DhairyaLGandhi commented 5 years ago

First off, let me welcome you to the Julia and Flux world!

There has been recent discussion about the data loaders on the Slack which points at efficient implementations present in the language and external packages. We ideally don't want to reinvent the wheel with platform specific code with restricted reusability. I suggest having implementations for common use cases like loading and batching images or text which can be general enough to be used in other areas (not specifically ML) in a frictionless manner.

I'd like to hear more about the VAE/GANs idea. @avik-pal has some work in that area already.

avik-pal commented 5 years ago

Hey there, welcome to Julia.

If you are looking for directions in the GAN idea, you can have a look at torchgan. I am more than happy to help out in building something similar for Flux (rather I have ported the losses to julia already).

In general, it would be interesting to have more diversified types of generative models (like you mention) instead of just focussing on GANs.

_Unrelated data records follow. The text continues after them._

According to r2SCAN with HSE06 band edges, the boron interstitial (B_{i}) in Si (growth conditions chosen to minimise the dopant's formation energy, B chemical potential -0.06 eV referenced to the element) (remark: a lower state may be missing; not checked against measurements) has a formation energy at the VBM for charge state 0 of 3.92 eV and a formation energy at the VBM for charge state -1 of 4.87 eV.
At the r2SCAN+rVV10 with HSE06 band edges level, the molybdenum interstitial (Mo_{i}) in romarchite (SnO) (growth conditions chosen to minimise the dopant's formation energy, Mo chemical potential -0.61 eV referenced to the element) (remark: an unsure finite-size correction; a lower state may be missing; not checked against measurements) shows a formation energy at the VBM for charge state +1 of 4.31 eV, a formation energy at the VBM for charge state 0 of 4.54 eV, a formation energy at the VBM for charge state -1 of 5.13 eV and a defect formation energy at mid-gap of 4.45 eV.
At the r2SCAN with HSE06 band edges level, interstitial Co in monoclinic HfO2 [P21/c] (in the growth that favours it most, with chemical potentials relative to the elements of 0 eV for Co) (remark: a lower state may be missing; not checked against measurements) shows a formation energy at the VBM for charge state +2 of -3.45 eV, a formation energy at the VBM for charge state +1 of -0.46 eV, a formation energy at the VBM for charge state 0 of 3.73 eV, a formation energy at the VBM for charge state -1 of 8.32 eV and a defect formation energy at mid-gap of 2.23 eV.
According to r2SCAN with HSE06 band edges, the oxygen interstitial (O_{i}) in β-Si3N4 [P63/m] (growth conditions chosen to minimise the dopant's formation energy, O chemical potential -3.86 eV referenced to the element) (remark: a lower state may be missing; not checked against measurements) has a formation energy at the VBM for charge state +2 of 5.57 eV, a formation energy at the VBM for charge state +1 of 5.44 eV, a formation energy at the VBM for charge state 0 of 5.55 eV, a formation energy at the VBM for charge state -1 of 7.93 eV, a formation energy at the VBM for charge state -2 of 10.65 eV and a defect formation energy at mid-gap of 4.89 eV.
According to r2SCAN+rVV10 with HSE06 band edges, substitutional ruthenium on the tungsten site (Ru_{W}) in 2H-WS2 [P63/mmc] (growth conditions chosen to minimise the dopant's formation energy, chemical potentials of 0 eV (Ru) and -0.53 eV (W) referenced to the elements) (remark: not checked against measurements) has a formation energy at the VBM for charge state +2 of 1.94 eV, a formation energy at the VBM for charge state +1 of 1.90 eV, a formation energy at the VBM for charge state 0 of 2.40 eV and a defect formation energy at mid-gap of 2.40 eV.
According to r2SCAN with HSE06 band edges, substitutional boron on the germanium site (B_{Ge}) in α-quartz GeO2 (growth conditions chosen to minimise the dopant's formation energy, chemical potentials of -4.7 eV (B) and -3.08 eV (Ge) referenced to the elements) (remark: not checked against measurements) has a formation energy at the VBM for charge state +1 of 1.91 eV, a formation energy at the VBM for charge state -1 of 4.60 eV and a defect formation energy at mid-gap of 1.86 eV.
According to r2SCAN with HSE06 band edges, Cd on Al's site in wurtzite AlN [P63mc] (in the growth that favours it most, with chemical potentials relative to the elements of 0 eV for Cd and -2.23 eV for Al) (remark: not converged with the cell's size; not checked against measurements) has a formation energy at the VBM for charge state -1 of 5.50 eV and a defect formation energy at mid-gap of 2.70 eV.
At the r2SCAN with HSE06 band edges + a polaron self-interaction correction level, substitutional niobium on the tin site (Nb_{Sn}) in cassiterite (SnO2) (growth conditions chosen to minimise the dopant's formation energy, chemical potentials of -3.22 eV (Nb) and 0 eV (Sn) referenced to the elements) (remark: not checked against measurements) shows a formation energy at the VBM for charge state 0 of 0.09 eV.
According to r2SCAN with HSE06 band edges, interstitial Pt in monoclinic ZrO2 [P21/c] (in the growth that favours it most, with chemical potentials relative to the elements of 0 eV for Pt) (remark: a lower state may be missing; an unsure finite-size correction; not checked against measurements) has a formation energy at the VBM for charge state +3 of -2.46 eV.
At the hybrid DFT (HSE06) level, the aluminum interstitial (Al_{i}) in hafnon (HfSiO4) (chemical potentials referenced to the elemental phases) (remark: a lower state may be missing; the guest may have taken a host atom's site; not checked against measurements) shows a formation energy at the VBM for charge state -1 of 11.31 eV and a formation energy at the VBM for charge state -3 of 24.51 eV.
According to r2SCAN with HSE06 band edges, substitutional antimony on the silicon site (Sb_{Si}) in 4H-SiC (Wyckoff 2b site with 4 C neighbours, mean distance 1.89 Å, under the most favourable growth conditions, Δμ_Sb = 0 eV and Δμ_Si = -0.59 eV relative to the elemental phases) (remark: not checked against measurements) has a formation energy at the VBM for charge state +1 of 1.48 eV and a defect formation energy at mid-gap of 3.05 eV.
At the r2SCAN with HSE06 band edges level, the magnesium interstitial (Mg_{i}) in cubic diamond (C) (growth conditions chosen to minimise the dopant's formation energy, Mg chemical potential -0.03 eV referenced to the element) (remark: a lower state may be missing; not checked against measurements) shows a formation energy at the VBM for charge state +1 of 14.96 eV, a formation energy at the VBM for charge state 0 of 18.06 eV and a defect formation energy at mid-gap of 17.61 eV.
At the r2SCAN with HSE06 band edges level, substitutional gallium on the boron site (Ga_{B}) in cubic BAs (growth conditions chosen to minimise the dopant's formation energy, chemical potentials of -0.9 eV (Ga) and -0.24 eV (B) referenced to the elements) (remark: not checked against measurements) shows a formation energy at the VBM for charge state 0 of 1.67 eV and a defect formation energy at mid-gap of 1.67 eV.
According to r2SCAN with HSE06 band edges + a hydrogenic model with r2SCAN's band mass, the silicon interstitial (Si_{i}) in anatase (TiO2) (growth conditions chosen to minimise the dopant's formation energy, Si chemical potential -1.08 eV referenced to the element) (remark: a lower state may be missing; not checked against measurements) has a formation energy at the VBM for charge state +3 of -9.90 eV, a formation energy at the VBM for charge state +2 of -6.31 eV, a formation energy at the VBM for charge state +1 of -2.69 eV and a formation energy at the VBM for charge state 0 of 0.94 eV.
At the r2SCAN+rVV10 with HSE06 band edges level, the ruthenium interstitial (Ru_{i}) in monoclinic As2Te3 (growth conditions chosen to minimise the dopant's formation energy, Ru chemical potential -1.46 eV referenced to the element) (remark: a lower state may be missing; not checked against measurements) shows a formation energy at the VBM for charge state +4 of 1.81 eV, a formation energy at the VBM for charge state +2 of 1.38 eV, a formation energy at the VBM for charge state +1 of 1.92 eV, a formation energy at the VBM for charge state 0 of 2.17 eV and a defect formation energy at mid-gap of 2.14 eV.
At the r2SCAN with HSE06 band edges level, substitutional tungsten on the titanium site (W_{Ti}) in tausonite (SrTiO3) (growth conditions chosen to minimise the dopant's formation energy, chemical potentials of 0 eV (W) and -3.6 eV (Ti) referenced to the elements) (remark: not checked against measurements) shows a formation energy at the VBM for charge state +2 of -6.01 eV and a defect formation energy at mid-gap of -2.68 eV.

MikeInnes commented 5 years ago

Pining @oxinabox

oxinabox commented 5 years ago

I think when it comes to data loaders the best project to do, is something that benchmarks natural existing julia solutions, like MLDatasets, CSV.jl / CSVFiles.jl, whatever Images.jl uses etc, against the custom PyTorch and perhaps TensorFlow stuff.

Then with those benchmarks in hand, profile the things that seem slower, and do sensible optimisations that help all use cases, not just ML. E.g. it might prove that async processing is useful. (In my experience async was a massive let down, but distributed rocked https://white.ucc.asn.au/2018/07/14/Asynchronous-and-Distributed-File-Loading.html)

ToucheSir commented 2 years ago

We now have libraries for everything in the title in the broader ML ecosystem. Flux uses some, and the others are used in higher-level libraries like FastAI.jl. The remaining discussion is either out of date or probably better handled by separate issues.

rkube commented 1 year ago

For the record: The Augmentor.jl documentation gives an example that illustrates how to use image augmentations in a lazy-evaluation style similar to pytorch datasets.